In the last couple of weeks, I’ve been trying to pay more attention to what I’m paying attention to.

Working from home has altered my daily routine. No more commuting, stopping off at the gym on the way to work or breaking my day up with a walk to a local coffee shop. Grocery shopping (which, as a foodie, was a bit of a ritual) is gone too. It’s now pretty much me and my computer during the working day. And with that, all the opportunities for distraction…

To get a grip on this, I figured if I can “catch” procrastination early, I can nip it in the bud. This got me thinking about what I do when I procrastinate. It’s typically some combination of social media and news (more news recently than normal).

(The thought that this piece is a form of “meta” procrastination hasn’t escaped me…)

Contrast that with productive states. This is when I’m searching for something… or learning something new. I was listening to a podcast where Austin Kleon spoke with Ali Abdaal about the difference between Search and Feed as concepts (link below).

So much of the information we consume in life comes via one of two modes: search or feed. Our online lives are built on products that innovated either on search or feed.

Let’s take a quick look at search vs feed

Search is usually deliberate, focussed effort. It’s active. We know what we’re trying to find, and we’re getting after it. There’s a skill to search. What are the right keywords? Should I put a filetype in my string? Is my query precise enough? The word itself comes from root meaning “to circle” — akin to how a predator might circle its prey. Search feels good as we close in on what we want.

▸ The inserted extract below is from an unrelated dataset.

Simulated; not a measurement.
{"series": "Wet etching of Si(OH)₂–O in the ring Si(OH)₂O(Si(OH)₂O)₂, with 3 further water molecules", "what_changes": "the etchant", "about": "These values are gathered from the members' own records, and the series may have further members that aren't given here. A pair of members is compared in the methods that have both. The methods disagree on it if two put it in opposite orders, each by more than any stated margin, and it's otherwise too close to tell if one is within that margin. Signs are counted likewise. A percentage is null where the mean size is within the margin. Agreement between methods doesn't show that they're right.", "quantities": [{"quantity": "the free-energy barrier at 25 °C, in kJ/mol, as the largest rise from the separate reactants, their complex or an intermediate", "methods_and_checks": ["Each cluster is a free molecule, whose name gives the bond that breaks after a dash, or as atoms 1 and 2 of its SMILES, and one step's rate isn't a film's etch rate. The functionals' values are def2-TZVPD single points by PySCF 2.15.1, in SMD water unless another continuum is named, on B3LYP-D4's structures, which a learned potential proposed, and with B3LYP-D4's vibrations. Any CCSD(T) is Psi4 1.11's DLPNO, with MP2's correction to the basis limit and ωB97M-V's solvation. The separate reactants are the cluster alone, and the etchant with its waters, each at 1 mol/L but for water, which is pure. These calculations missed their check against measurements. ωB97M-V's barriers are 14 kJ/mol (18%) off on average for molecules in water, and order 50 of 53 clearly different pairs rightly, but its differences are about as far off as the measured ones are large. Against films' etch rates it's 29 kJ/mol (31%) off for Si, Ge and their compounds, and 41 (51%) too low for metals' oxides. It orders only 25 of 35 clear pairs of films rightly, and wrongly makes nitride faster than silica in dilute HF, and Ge slower than Si in H₂O₂.", {"for": ["OH⁻", "H₃O⁺ (hydrolysis)", "water, helped by H₃PO₄"], "about": "Water's own path also runs in such a bath, so a barrier above water's doesn't mean that this etchant slows the step."}, {"for": ["H₃O⁺ (hydrolysis)"], "about": "H₃O⁺ has to stay beside the bond, and one of its own few waters attacks. In our cases on Si with three waters in which the proton ends on water, its products lie about 30 kJ/mol above the same products of water alone, so its barrier is probably too high too."}, {"for": ["HF with H₃O⁺"], "about": "The etchant's parts start together, and the cost of bringing them together from a dilute bath is left out."}], "members": [{"member": "water", "note": "Associative.", "ωB97M-V": 86.4, "PBE0-D3(BJ)": 86.5, "r²SCAN-D4": 78.7, "LC-ωPBE-D3(BJ)": 82.7, "ωB97M-V in C-PCM": 93.5}, {"member": "OH⁻", "note": "Associative.", "ωB97M-V": 57.2, "PBE0-D3(BJ)": 58.8, "r²SCAN-D4": 51.5, "LC-ωPBE-D3(BJ)": 53.8, "ωB97M-V in C-PCM": 61.2}, {"member": "H₃O⁺ (hydrolysis)", "note": "Associative.", "ωB97M-V": 88.4, "PBE0-D3(BJ)": 91.4, "r²SCAN-D4": 86.0, "LC-ωPBE-D3(BJ)": 94.5, "ωB97M-V in C-PCM": 84.6}, {"member": "HF", "note": "Associative.", "ωB97M-V": 45.8, "PBE0-D3(BJ)": 46.5, "r²SCAN-D4": 37.9, "LC-ωPBE-D3(BJ)": 50.1, "ωB97M-V in C-PCM": 55.6}, {"member": "F⁻", "note": "Associative.", "ωB97M-V": 50.3, "PBE0-D3(BJ)": 59.7, "r²SCAN-D4": 53.3, "LC-ωPBE-D3(BJ)": 59.9, "ωB97M-V in C-PCM": 48.6}, {"member": "HF₂⁻", "note": "Associative. Its record lists a doubt.", "ωB97M-V": 48.5, "PBE0-D3(BJ)": 53.9, "r²SCAN-D4": 48.0, "LC-ωPBE-D3(BJ)": 49.2, "ωB97M-V in C-PCM": 48.4}, {"member": "HF with H₃O⁺", "note": "Associative. Its zero leaves out the coming together of HF and H₃O⁺ from a dilute bath, whose free energy is +21 kJ/mol by ωB97M-V at 1 mol/L, from three waters round each.", "ωB97M-V": 49.1, "PBE0-D3(BJ)": 49.9, "r²SCAN-D4": 45.0, "LC-ωPBE-D3(BJ)": 53.5, "ωB97M-V in C-PCM": 50.8}, {"member": "H₃PO₄", "note": "Associative.", "ωB97M-V": 75.4, "PBE0-D3(BJ)": 74.6, "r²SCAN-D4": 72.1, "LC-ωPBE-D3(BJ)": 70.7, "ωB97M-V in C-PCM": 75.7}, {"member": "water, helped by H₃PO₄", "note": "Associative.", "ωB97M-V": 72.2, "PBE0-D3(BJ)": 64.3, "r²SCAN-D4": 55.7, "LC-ωPBE-D3(BJ)": 68.0, "ωB97M-V in C-PCM": 75.1}], "agreement": {"margin": 4.0, "all methods": {"on_each_member's_sign": {"agree": 9, "disagree": 0}, "on_each_pair's_order": {"agree": 23, "disagree": 5, "too_close_to_tell": 8}}, "PBE0-D3(BJ) against ωB97M-V": {"on_each_member's_sign": {"agree": 9, "disagree": 0}, "on_each_pair's_order": {"agree": 28, "disagree": 0, "too_close_to_tell": 8}, "mean_difference": 1.37, "mean_absolute_difference_as_percent_of_the_mean_size": 5.2, "mean_absolute_difference_in_changes_between_members_as_percent_of_their_mean_size": 26.4}, "r²SCAN-D4 against ωB97M-V": {"on_each_member's_sign": {"agree": 9, "disagree": 0}, "on_each_pair's_order": {"agree": 26, "disagree": 0, "too_close_to_tell": 10}, "mean_difference": -5.01, "mean_absolute_difference_as_percent_of_the_mean_size": 8.9, "mean_absolute_difference_in_changes_between_members_as_percent_of_their_mean_size": 31.6}, "LC-ωPBE-D3(BJ) against ωB97M-V": {"on_each_member's_sign": {"agree": 9, "disagree": 0}, "on_each_pair's_order": {"agree": 26, "disagree": 1, "too_close_to_tell": 9}, "mean_difference": 1.01, "mean_absolute_difference_as_percent_of_the_mean_size": 7.2, "mean_absolute_difference_in_changes_between_members_as_percent_of_their_mean_size": 31.2}, "ωB97M-V in C-PCM against ωB97M-V": {"on_each_member's_sign": {"agree": 9, "disagree": 0}, "on_each_pair's_order": {"agree": 28, "disagree": 1, "too_close_to_tell": 7}, "mean_difference": 2.24, "mean_absolute_difference_as_percent_of_the_mean_size": 5.5, "mean_absolute_difference_in_changes_between_members_as_percent_of_their_mean_size": 25.5}}}, {"quantity": "the path's highest free energy above the separate reactants at 25 °C, in kJ/mol", "methods_and_checks": ["Each cluster is a free molecule, whose name gives the bond that breaks after a dash, or as atoms 1 and 2 of its SMILES, and one step's rate isn't a film's etch rate. The functionals' values are def2-TZVPD single points by PySCF 2.15.1, in SMD water unless another continuum is named, on B3LYP-D4's structures, which a learned potential proposed, and with B3LYP-D4's vibrations. Any CCSD(T) is Psi4 1.11's DLPNO, with MP2's correction to the basis limit and ωB97M-V's solvation. The separate reactants are the cluster alone, and the etchant with its waters, each at 1 mol/L but for water, which is pure. These calculations missed their check against measurements. ωB97M-V's barriers are 14 kJ/mol (18%) off on average for molecules in water, and order 50 of 53 clearly different pairs rightly, but its differences are about as far off as the measured ones are large. Against films' etch rates it's 29 kJ/mol (31%) off for Si, Ge and their compounds, and 41 (51%) too low for metals' oxides. It orders only 25 of 35 clear pairs of films rightly, and wrongly makes nitride faster than silica in dilute HF, and Ge slower than Si in H₂O₂.", {"for": ["OH⁻", "H₃O⁺ (hydrolysis)", "water, helped by H₃PO₄"], "about": "Water's own path also runs in such a bath, so a barrier above water's doesn't mean that this etchant slows the step."}, {"for": ["H₃O⁺ (hydrolysis)"], "about": "H₃O⁺ has to stay beside the bond, and one of its own few waters attacks. In our cases on Si with three waters in which the proton ends on water, its products lie about 30 kJ/mol above the same products of water alone, so its barrier is probably too high too."}, {"for": ["HF with H₃O⁺"], "about": "The etchant's parts start together, and the cost of bringing them together from a dilute bath is left out."}], "members": [{"member": "water", "ωB97M-V": 81.2, "PBE0-D3(BJ)": 77.8, "r²SCAN-D4": 68.7, "LC-ωPBE-D3(BJ)": 80.8, "ωB97M-V in C-PCM": 88.5}, {"member": "OH⁻", "ωB97M-V": 20.9, "PBE0-D3(BJ)": 16.7, "r²SCAN-D4": 6.5, "LC-ωPBE-D3(BJ)": 22.3, "ωB97M-V in C-PCM": 18.4}, {"member": "H₃O⁺ (hydrolysis)", "ωB97M-V": 88.4, "PBE0-D3(BJ)": 91.4, "r²SCAN-D4": 86.0, "LC-ωPBE-D3(BJ)": 94.5, "ωB97M-V in C-PCM": 84.6}, {"member": "HF", "ωB97M-V": 45.8, "PBE0-D3(BJ)": 46.5, "r²SCAN-D4": 37.9, "LC-ωPBE-D3(BJ)": 50.1, "ωB97M-V in C-PCM": 55.6}, {"member": "F⁻", "ωB97M-V": 38.1, "PBE0-D3(BJ)": 39.4, "r²SCAN-D4": 29.3, "LC-ωPBE-D3(BJ)": 51.6, "ωB97M-V in C-PCM": 28.5}, {"member": "HF₂⁻", "ωB97M-V": 29.2, "PBE0-D3(BJ)": 29.4, "r²SCAN-D4": 19.2, "LC-ωPBE-D3(BJ)": 35.6, "ωB97M-V in C-PCM": 28.5}, {"member": "HF with H₃O⁺", "ωB97M-V": 49.1, "PBE0-D3(BJ)": 49.9, "r²SCAN-D4": 45.0, "LC-ωPBE-D3(BJ)": 53.5, "ωB97M-V in C-PCM": 50.8}, {"member": "H₃PO₄", "ωB97M-V": 75.4, "PBE0-D3(BJ)": 67.8, "r²SCAN-D4": 63.2, "LC-ωPBE-D3(BJ)": 70.7, "ωB97M-V in C-PCM": 75.7}, {"member": "water, helped by H₃PO₄", "ωB97M-V": 72.2, "PBE0-D3(BJ)": 64.3, "r²SCAN-D4": 55.4, "LC-ωPBE-D3(BJ)": 68.0, "ωB97M-V in C-PCM": 75.1}], "agreement": {"margin": 4.0, "all methods": {"on_each_member's_sign": {"agree": 9, "disagree": 0}, "on_each_pair's_order": {"agree": 30, "disagree": 1, "too_close_to_tell": 5}}, "PBE0-D3(BJ) against ωB97M-V": {"on_each_member's_sign": {"agree": 9, "disagree": 0}, "on_each_pair's_order": {"agree": 34, "disagree": 0, "too_close_to_tell": 2}, "mean_difference": -1.9, "mean_absolute_difference_as_percent_of_the_mean_size": 5.8, "mean_absolute_difference_in_changes_between_members_as_percent_of_their_mean_size": 16.0}, "r²SCAN-D4 against ωB97M-V": {"on_each_member's_sign": {"agree": 9, "disagree": 0}, "on_each_pair's_order": {"agree": 34, "disagree": 0, "too_close_to_tell": 2}, "mean_difference": -9.9, "mean_absolute_difference_as_percent_of_the_mean_size": 17.8, "mean_absolute_difference_in_changes_between_members_as_percent_of_their_mean_size": 19.2}, "LC-ωPBE-D3(BJ) against ωB97M-V": {"on_each_member's_sign": {"agree": 9, "disagree": 0}, "on_each_pair's_order": {"agree": 32, "disagree": 0, "too_close_to_tell": 4}, "mean_difference": 2.98, "mean_absolute_difference_as_percent_of_the_mean_size": 9.1, "mean_absolute_difference_in_changes_between_members_as_percent_of_their_mean_size": 22.9}, "ωB97M-V in C-PCM against ωB97M-V": {"on_each_member's_sign": {"agree": 9, "disagree": 0}, "on_each_pair's_order": {"agree": 32, "disagree": 0, "too_close_to_tell": 4}, "mean_difference": 0.6, "mean_absolute_difference_as_percent_of_the_mean_size": 7.7, "mean_absolute_difference_in_changes_between_members_as_percent_of_their_mean_size": 23.5}}}, {"quantity": "the free energy of the whole reaction with the neutral reagent, between separate molecules with no explicit water at 25 °C, in kJ/mol", "methods_and_checks": ["Each cluster is a free molecule, whose name gives the bond that breaks after a dash, or as atoms 1 and 2 of its SMILES, and one step's rate isn't a film's etch rate. The functionals' values are def2-TZVPD single points by PySCF 2.15.1, in SMD water unless another continuum is named, on B3LYP-D4's structures, which a learned potential proposed, and with B3LYP-D4's vibrations. Any CCSD(T) is Psi4 1.11's DLPNO, with MP2's correction to the basis limit and ωB97M-V's solvation. The separate reactants are the cluster alone, and the etchant with its waters, each at 1 mol/L but for water, which is pure.", "Against eight measured equilibria, ωB97M-V's net reactions are 28 kJ/mol (109%) too favourable for the four in which HF replaces a borate's OH, and 6 (47%) off on average for the rest.", {"for": ["HF"], "about": "Against the NBS tables (Wagman et al., J. Phys. Chem. Ref. Data 11, Suppl. 2, 1982), ωB97M-V in SMD hydrates a lone HF 14 kJ/mol (43%) too weakly, and a water 4 kJ/mol (16%) too strongly, which by itself makes the side with HF too high."}], "members": [{"member": "water", "ωB97M-V": 20.5, "PBE0-D3(BJ)": 18.6, "r²SCAN-D4": 15.7, "LC-ωPBE-D3(BJ)": 23.6, "CCSD(T)": 23.6, "ωB97M-V in C-PCM": 18.5}, {"member": "HF", "ωB97M-V": -16.0, "PBE0-D3(BJ)": -17.2, "r²SCAN-D4": -23.5, "LC-ωPBE-D3(BJ)": -12.3, "CCSD(T)": -16.3, "ωB97M-V in C-PCM": -15.2}, {"member": "H₃PO₄", "ωB97M-V": 6.8, "PBE0-D3(BJ)": -1.2, "r²SCAN-D4": -1.2, "LC-ωPBE-D3(BJ)": 4.7, "CCSD(T)": 8.6, "ωB97M-V in C-PCM": 2.2}], "agreement": {"margin": 4.0, "all methods": {"on_each_member's_sign": {"agree": 2, "disagree": 0, "too_close_to_tell": 1}, "on_each_pair's_order": {"agree": 3, "disagree": 0}}, "PBE0-D3(BJ) against ωB97M-V": {"on_each_member's_sign": {"agree": 2, "disagree": 0, "too_close_to_tell": 1}, "on_each_pair's_order": {"agree": 3, "disagree": 0}, "mean_difference": -3.7, "mean_absolute_difference_as_percent_of_the_mean_size": 25.6, "mean_absolute_difference_in_changes_between_members_as_percent_of_their_mean_size": 18.6}, "r²SCAN-D4 against ωB97M-V": {"on_each_member's_sign": {"agree": 2, "disagree": 0, "too_close_to_tell": 1}, "on_each_pair's_order": {"agree": 3, "disagree": 0}, "mean_difference": -6.77, "mean_absolute_difference_as_percent_of_the_mean_size": 46.9, "mean_absolute_difference_in_changes_between_members_as_percent_of_their_mean_size": 8.8}, "LC-ωPBE-D3(BJ) against ωB97M-V": {"on_each_member's_sign": {"agree": 3, "disagree": 0}, "on_each_pair's_order": {"agree": 3, "disagree": 0}, "mean_difference": 1.57, "mean_absolute_difference_as_percent_of_the_mean_size": 20.6, "mean_absolute_difference_in_changes_between_members_as_percent_of_their_mean_size": 15.9}, "CCSD(T) against ωB97M-V": {"on_each_member's_sign": {"agree": 3, "disagree": 0}, "on_each_pair's_order": {"agree": 3, "disagree": 0}, "mean_difference": 1.53, "mean_absolute_difference_as_percent_of_the_mean_size": 12.0, "mean_absolute_difference_in_changes_between_members_as_percent_of_their_mean_size": 9.3}, "ωB97M-V in C-PCM against ωB97M-V": {"on_each_member's_sign": {"agree": 2, "disagree": 0, "too_close_to_tell": 1}, "on_each_pair's_order": {"agree": 3, "disagree": 0}, "mean_difference": -1.93, "mean_absolute_difference_as_percent_of_the_mean_size": 17.1, "mean_absolute_difference_in_changes_between_members_as_percent_of_their_mean_size": 14.8}}}]}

Feeds are where we graze. It’s passive. The effort is minimal. We’re not choosing what we consume. In my case, sometimes I arrive by accident… pulling up a social feed in a moment of restlessness. Maybe I make an excuse to check the news, knowing something newsworthy is happening in the world. It always ends in that same feeling — regretting that I’ve lost another 15 minutes of my life 🤦🏽‍♂️

What’s the problem with feeds? And why bother making the effort to pay attention?

  • Feeds aren’t nutritious: The word itself describes what pigs and cows are stuffed with (not for their benefit).
  • Feeds are determined by someone someone for your attention: OK — I recognise they’re shaped by our friends, interests and some promoted content. But ultimately some algorithm somewhere is choosing what we see.. and optimising for our attention.

There’s a “macro” issue with search and feed.

⚠️Warning: here be speculation.. ⚠️

Now perhaps I’m extrapolating this too much. I’d love to hear if you think so. But there’s potentially a broader issue here, which is to do with how we spend our lives. How do we come to pay enough attention to care deeply about anything? How do we make the big decisions? Are we intentional enough? How quickly do we determine if we’re solving for ourselves?

The basic idea goes a little like this.

If you’re not deliberate about pointing your life at things that matter to you, you’ll be driven by your feed.

I’m not making a specific point just about social media feeds and how they determine what college you go to (although maybe we should talk about that). I’m talking about your life feed. This is some combination of your family, the people around you, teachers, opinions, ideas, expectations, community, the books you read (and your social media feeds). We’re exposed to these every day and they shape what we think, and what we think we want to do.

For many, this influence begins before we figure out what’s important to us.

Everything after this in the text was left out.